The fact that President Kiro Gligorov of Macedonia took it all in his sprightly stride illustrates the extraordinary resilience of a man who, less than nine months ago, was the target of an assassination attempt that left him with severe head injuries and caused many people to agonise over his country's future. Speaking to the Independent, Mr Gligorov said he could not be absolutely confident that the Macedonian authorities would ever discover who was behind the car bomb that exploded in Skopje on 3 October 1995 along the president's normal route to work.

But, he said: "The actual attackers were not important. The most important thing was that those who were behind it did not realise their objectives." These aims, said Mr Gligorov, were to prevent Macedonia from achieving permanent political stability, from improving its relations with neighbouring countries and from entering mainstream European institutions as an internationally recognised independent state.

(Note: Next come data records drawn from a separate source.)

Estimates from a network trained on simulations for real and hypothetical materials:

MgCa4Se5 (I-4m2), Ca migration by the vacancy mechanism, charge: 2, path: the easiest by ML-HSE06 on a learned potential's paths -> migration energy 1.02 eV
NbGe2 (I4/mcm), Ge migration by the interstitial mechanism, path: the easiest by ML-r2SCAN on a learned potential's paths -> migration energy 0.09 eV
YCoNi3B (P6/mmm), B migration by the vacancy mechanism, path: the easiest by ML-r2SCAN on a learned potential's paths -> migration energy 2.04 eV
CaGa10O16 (R3m), migration of the Ca interstitial, ion charge: 2, path: the easiest by ML-r2SCAN on a learned potential's paths -> migration energy 1.11 eV
Mg3NiSi4P8 (C2), Si migration by the vacancy mechanism, charge: 1, path: the easiest by ML-r2SCAN on a learned potential's paths -> migration energy 1.15 eV
CaAlSiN3 (Cc), migration of the Ca interstitial, ion charge: 3, path: the easiest by ML-HSE06 on a learned potential's paths -> migration energy 0.82 eV
Ta4Mo4CN3 (Pmna), C migration by the vacancy mechanism, path: the easiest by ML-r2SCAN on a learned potential's paths -> migration energy 3.72 eV
SrRhMg3 (P4/nmm), Sr migration by the vacancy mechanism, path: the easiest by ML-r2SCAN on a learned potential's paths -> migration energy 0.75 eV
PON3H6 (P21/c), O vacancy (V(O)) diffusion, ion charge: -2, path: the easiest by ML-r2SCAN on a learned potential's paths -> migration energy 1.38 eV
Er(HF)(BF4)2F (P21/m), migration of the H interstitial, ion charge: 1, path: the easiest by ML-HSE06 on a learned potential's paths -> migration energy 0.23 eV
Sr3CaHfO6 (R-3c), migration of the Hf interstitial, ion charge: 2, path: the easiest by ML-HSE06 on a learned potential's paths -> migration energy 1.65 eV
Ga2Si2O7 (P21/c), O migration by the vacancy mechanism, charge: -2, path: the easiest by ML-r2SCAN on a learned potential's paths -> migration energy 1.00 eV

The car bomb exploded at a time when Macedonia was poised for major breakthroughs in its relations with Greece and rump Yugoslavia. "But I wouldn't just mention those two points. After that, Macedonia became a member of all the important and relevant European organisations. We joined the Organisation of Security and Co-operation in Europe and the Council of Europe, and we signed Nato's Partnership for Peace."

Mr Gligorov would not elaborate on his remarks, but the strong implication was that some political forces - external or internal - were determined to sabotage his efforts to secure Macedonia's entry into the international community on the terms available in October 1995. In respect of Greece, these terms required Mr Gligorov to change Macedonia's flag and constitution so that they no longer pressed what the Greek government said was a territorial claim to the northern Greek province of Macedonia.

At the time, the most vehement opposition to this compromise was coming from militant emigre groups in Australia and North America, some of whom dream of a Greater Macedonian state with borders touching the Aegean Sea - including land that currently belongs to Greece. These groups denounced Mr Gligorov's deal with Greece as "treason to the Macedonian nation", but there has been no clear evidence to link them (or radical nationalists in domestic Macedonian politics) to the assassination attempt.

It is a measure of Mr Gligorov's personal contribution to Macedonia's stability that, upon hearing of the car bomb, politicians and commentators across the Balkans instantly expressed fears for his country's survival in its present form.

Mr Gligorov said that the real threats to Balkan stability came from two other quarters: Bosnia and the Serbian province of Kosovo, scene of a prolonged struggle between the majority Albanian population and their Serbian rulers. "Peace in Bosnia has not been cemented, while on the other hand the Kosovo problem is still open. Together, these two factors may bring about the destabilisation of the whole region," he said.

Macedonia, whose population of 2 million includes more than 400,000 ethnic Albanians, was particularly concerned about an influx of Albanians from Kosovo and Albania itself. Mr Gligorov said: "Many have found work in Macedonia and are seeking citizenship, and among them are people with radical ideas," referring to calls for a Greater Albania incorporating Albania, Kosovo and western Macedonia. Commenting on recent agitation for an Albanian-language university in Macedonia, he noted that primary and secondary education was already available in Albanian and promised to establish two Albanian- language teacher training colleges in the future.